Modeling Action Denoising as an MDP
Diffusion policies generate actions by iteratively denoising random noise — but not all noise candidates are equally promising. Rather than waiting until denoising is complete to pick the best one, we want to identify and discard poor candidates early, saving computation and improving quality.
To do this, we frame the denoising process as a sequential decision problem: at each denoising step, a learned policy looks at all surviving candidates and decides which ones to keep. Unpromising candidates are dropped early; the best survivor is ultimately executed in the environment.
States. At each denoising step, the policy observes the current environment state, how far along denoising has progressed, and the current (noisy) form of each surviving action candidate.
Actions. The policy decides which candidates to keep and which to discard — at least one must always survive.
Transitions. Surviving candidates are denoised one step further. The process ends when only one candidate remains or denoising completes, at which point the best survivor is executed.
Reward. Non-terminal steps receive zero reward. At termination the reward is Q value of the surviving action in the environment.
Learning the Filtering Policy
We train a critic that estimates the quality of any filtering decision at any denoising step. The critic is trained with standard temporal-difference learning — it bootstraps from its own future predictions, gradually learning to predict which early filtering choices lead to high-quality final actions.

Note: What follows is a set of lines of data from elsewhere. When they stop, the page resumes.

# Properties predicted by machine learning for materials that may not exist (not first-principles results)

Q: What does ML-r²SCAN+rVV10 give for amorphous Sr62Sn7Sb31 (remark: a learned potential made the glass)?
A: The mass density ρm is 4.44 g/cm³.

Task: estimate the ML-r²SCAN+rVV10 result for monoclinic PrS6Yb3 [P21/m, no. 11].
Answer: modulus of elasticity in shear 35.3 GPa

Task: estimate the ML-r²SCAN+rVV10 result for sodium chloride (110) [Fm-3m] on potassium hexachlorostannate (110) [Fm-3m] (remark: this method failed a lab check).
Answer: separation work 0.27 J/m^2

Q: What does ML-r²SCAN+rVV10 with HSE06 band edges give for ML tin monoxide in contact with ruthenium aluminide (110) (remark: this method failed a lab check)?
A: The barrier height ΦBn is 1.87 eV.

Within ML-HSE06 hybrid DFT, Na4TaNb3O12 [R3] is found to have a static dielectric constant of 38.
kesterite-type Cu2ZnGeTe4(001) with a tetragonal ThOS(001) overlayer was studied in ML-r2SCAN+rVV10 (remark: this method failed a lab check), where its work of separation equals 0.6 J/m².
Within ML-r2SCAN meta-GGA, Y3Mg9In3Cu2Au6 [P21/m] is found to have a plasma frequency of 4.0 eV.
Within ML-r2SCAN+rVV10, amorphous Si52Zn32Ge16 oxide (remark: a learned potential made the glass) is found to have a density of 3.3 g/cm³.
Within ML-r2SCAN+rVV10, Zn4Hg8Se9 [Pnnm] is found to have a mean lattice thermal conductivity with one isotope of each element at 300 K by the Boltzmann equation in r2SCAN of 0.4 W/(m K).
1L PdS2/TiC(100) was studied in ML-r2SCAN+rVV10, where its unrelaxed work of separation equals 0.6 J/m².
Within ML-r2SCAN+rVV10, orthorhombic ZnSb(100) with a tetragonal AlGaAs2(100) [zincblende (110)] overlayer (remark: this method failed a lab check) is found to have a work of separation of 0.8 J/m².
Phosphorus diffusing interstitially in Ge2P [P-3m1] (path: the easiest) was studied in ML-r2SCAN on a learned potential's paths, where its migration barrier equals 0.4 eV.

Within ML-r2SCAN+U+rVV10, Sr2CrNpO6 [P-1] is found to have a bulk modulus of 160 GPa.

Formula & Symmetry & Case & Theory & Remark & Result \\
\hline
Ti2V8O15 & C2/c & - & ML-HSE06 & - & electronic zero-frequency reflectivity R(0) 0.208 \\
Y$_3$TiO$_6$ & Pm, monoclinic & - & ML-r2SCAN+U & - & modulus of hydrostatic compression 144 GPa \\
MgCa$_3$Br$_8$ & R$\bar{3}$m, rhombohedral & - & ML-r2SCAN+rVV10 & - & hole effective mass along c 0.66 m₀ \\
amorphous Hf43Al42Ba15 oxynitride with 29% N & - & - & ML-r2SCAN+rVV10 & a learned potential made the glass & mean cation coordination number 5.34 \\
NbIn$_2$ & Fd$\bar{3}$m, cubic & - & ML-r2SCAN & - & ZPVE 24.2 meV atom⁻¹ \\
Ba$_6$PdPtAu$_2$ & R3, rhombohedral & - & ML-r2SCAN & probably metallic, and in good metals electrons carry most of the heat & κ$_{min}$ 0.231 W/(m K) \\
Ca$_3$NiHf$_8$ & R3m, rhombohedral & - & ML-r2SCAN & - & ε$_1$ at 633 nm -2.4 \\
Sr$_3$CuIrO$_6$ & C2/c, monoclinic & - & ML-HSE06 & - & electronic zero-frequency reflectivity R(0) 0.127 \\
SHfZnIn & F$\bar{4}$3m, cubic & - & ML-r2SCAN & - & −ε′/ε″ (633 nm) 0.19 \\
YZr2Co2 & I4/mmm & - & ML-r2SCAN & - & elastic anisotropy (universal index) 0.34 \\
Ta$_6$RhSn & Pm$\bar{3}$, cubic & - & ML-r2SCAN & - & elastic stiffness constant C$_{12}$ 120 GPa \\
CaZr(BO$_3$)$_2$ (calcium zirconium borate) & R$\bar{3}$, rhombohedral & (10$\bar{1}$1) face & ML-r2SCAN & - & offset of occupied surface levels above the VB edge 0.77 eV \\
AgB$_3$As$_2$Te$_2$ & P$\bar{4}$m2, tetragonal & at 300 K & ML-r2SCAN+rVV10 & - & lattice thermal conductivity along the c axis 1.80 W/(m K) \\
Ca$_{16}$Pd$_{31}$Sm$_{32}$C$_{16}$Bi & I$\bar{4}$2m, tetragonal & - & ML-r2SCAN & - & density 7.35 g/cm3 \\
Cr$_{16}$Fe$_3$Ni$_4$TeS$_{32}$ & P2$_1$, monoclinic & - & ML-r2SCAN & - & F$_{vib}$(600 K) -97 meV atom⁻¹ \\
W (110) coating on rock salt-type NbC (110) & - & - & ML-r2SCAN+rVV10 & this method failed a lab check & equilibrium contact angle 71 deg \\
Bi$_2$SrO$_4$ & C2/m, monoclinic & - & ML-r2SCAN & - & energy separation between the two highest valence bands 0.075 eV \\
BaAu$_3$GaO$_4$ & P$\bar{1}$, triclinic & - & ML-r2SCAN & - & estimated minimum direct band gap 1.26 eV \\
BaIr$_2$BeB & I4mm, tetragonal & - & ML-r2SCAN & - & reflectance trough wavelength 486 nm \\
ReFe$_2$O$_9$Br & P$\bar{1}$, triclinic & - & ML-r2SCAN+rVV10 & - & energy offset of the second conduction band from the first 0.09 eV \\
ScHfPt$_6$ & P4/mmm, tetragonal & - & ML-r2SCAN & - & elastic stiffness constant C$_{33}$ 335 GPa \\
HfNiCuIr & F$\bar{4}$3m, cubic & - & ML-r2SCAN & - & −ε′/ε″ (633 nm) 0.21 \\
MnRhBe$_4$ & F$\bar{4}$3m, cubic & - & ML-r2SCAN & - & lowest energy among non-FM spin configurations, referenced to FM -14 meV per magnetic atom \\
MgCu2Zn & C2/m & - & ML-r2SCAN & - & ΔE$_f$ with SOC -0.11 eV per atom \\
formula & space group & method & static dielectric constant ε$_{0}$ \\
\hline
orthorhombic Na$_{2}$Ge$_{2}$O$_{5}$ & Pbcn & ML-DFT (r2SCAN) & 6.13 \\
CsAlS2 & R-3m & ML-r²SCAN and r²SCAN+rVV10 & 9.9 \\
orthorhombic ZrCaO$_{3}$ & Pnma & ML-r²SCAN0 & 32.1 \\
SrSc2F8 & C2/m & ML-DFT (r2SCAN) & 12.7 \\
monoclinic CrCsP$_{2}$S$_{7}$ & C2 & ML-r²SCAN and HSE06 & 7.7 \\
monoclinic NiCoV$_{4}$K$_{2}$O$_{13}$ & Pc & ML-r²SCAN+U and HSE06 & 8.8 \\
NaBeNb3O14 & P-1 & ML-r²SCANh & 11.9 \\
tetragonal Zn$_{2}$LiK$_{2}$F$_{7}$ & P$\bar{4}$2$_{1}$m & ML-DFT (r2SCAN) & 7.4 \\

Estimates, from a fitted model

Each compound, then its ML-estimated fundamental gap [electron-volts]
NdSeS is 1.54
CsClO2 (No. 138) is 3.59
Mg0.1Sr0.9H2 is 3.64
EuScW2O9 (Pnma) is 3.71
AlCdGaS4 is 3.70
KSm(CO3)2 is 5.76
Dy4TiS4O4 is 0.96
Cd0.93Cu0.07S is 2.20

{"compound": "CsRbZnSn", "space_group": "P21/m", "method": "ML-r²SCAN", "hole effective mass m_h* [m₀]": 1.48}
{"compound": "Sb(BO₃)(TeO₃)", "space_group": "P3", "method": "ML-r2SCAN+rVV10", "hole effective mass m_h* [m₀]": 1.95}
{"compound": "LiScTe₂", "space_group": "R32", "method": "ML-r2SCAN+rVV10", "hole effective mass m_h* [m₀]": 0.37}
{"compound": "Rb₂Cd₃H₂Br₉Cl₈", "space_group": "Aea2", "method": "ML-r2SCAN+rVV10", "hole effective mass m_h* [m₀]": 5.9}
{"compound": "Ag2ZnMnO4", "space_group": "C2", "method": "ML-r2SCAN+U", "hole effective mass m_h* [m₀]": 1.83}
{"compound": "FrAs₄O₆F", "space_group": "P6/mmm", "method": "ML-r2SCAN+rVV10", "hole effective mass m_h* [m₀]": 1.71}
{"compound": "Cs3MnCu3SbAt8Cl6", "space_group": "P-421m", "method": "ML-r2SCAN+U+rVV10", "hole effective mass m_h* [m₀]": 2.13}
{"compound": "CH₅PoOBr₃", "space_group": "P1", "method": "ML-r2SCAN+rVV10", "hole effective mass m_h* [m₀]": 1.33}
{"compound": "Ba2SrCaSe4", "space_group": "P2/m", "method": "ML-r2SCAN+rVV10", "hole effective mass m_h* [m₀]": 0.81}
{"compound": "Na₅LuW₄O₁₆", "space_group": "I4₁/a", "method": "ML-r²SCAN", "hole effective mass m_h* [m₀]": 14.2}
{"compound": "Tl2CaVH6", "space_group": "P-1", "method": "ML-r2SCAN+U", "hole effective mass m_h* [m₀]": 4.3}
{"compound": "CaCoTaO5", "space_group": "C2/c", "method": "ML-r2SCAN+U", "hole effective mass m_h* [m₀]": 4.3}
{"compound": "BaCu₂Se₃O₁₂", "space_group": "P3̄m1", "method": "ML-r²SCAN", "hole effective mass m_h* [m₀]": 6.0}
{"compound": "CsK₂TlBr₄", "space_group": "Cc", "method": "ML-r2SCAN+rVV10", "hole effective mass m_h* [m₀]": 4.1}
{"compound": "Mg20H16Br2CuAs8S2", "space_group": "P-1", "method": "ML-r2SCAN+rVV10", "hole effective mass m_h* [m₀]": 2.43}
{"compound": "Na₂LiI₃", "space_group": "Immm", "method": "ML-r2SCAN+rVV10", "hole effective mass m_h* [m₀]": 1.42}
{"compound": "Li₇AgRh₂F₁₄", "space_group": "F4̄3m", "method": "ML-r²SCAN", "hole effective mass m_h* [m₀]": 24.5}
{"compound": "As₂Se₇", "space_group": "P2₁/c", "method": "ML-r2SCAN+rVV10", "hole effective mass m_h* [m₀]": 1.70}
{"compound": "Y₂Mg₂O₅", "space_group": "R32", "method": "ML-r²SCAN", "hole effective mass m_h* [m₀]": 1.99}
{"compound": "NaTlMgF6", "space_group": "P42nm", "method": "ML-r²SCAN", "hole effective mass m_h* [m₀]": 5.4}
{"compound": "Sr2O3", "space_group": "P-1", "method": "ML-r2SCAN+U", "hole effective mass m_h* [m₀]": 5.1}
{"compound": "C₁₂H₁₂BiI₃N₂", "space_group": "P1̄", "method": "ML-r2SCAN+rVV10", "hole effective mass m_h* [m₀]": 3.4}
{"compound": "Sn₂Nb₂O₇ pyrochlore", "method": "ML-r²SCAN", "hole effective mass m_h* [m₀]": 2.56}
{"compound": "SrCoSi₂O₆", "space_group": "Pmma", "method": "ML-r2SCAN+U", "hole effective mass m_h* [m₀]": 17.5}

At test time, we start with a pool of random noise candidates and progressively filter them down using the learned critic, until a single candidate remains. That candidate is fully denoised and executed as the final action.
Simplifying to a Single Filtering Step: In practice, we find that instead of filtering candidates throughout the entire denoising process, iltering candidates at the noise level—which is the cheapest instantiation computationally—achieves performance equivalent to fully denoising all action samples and selecting the highest value action.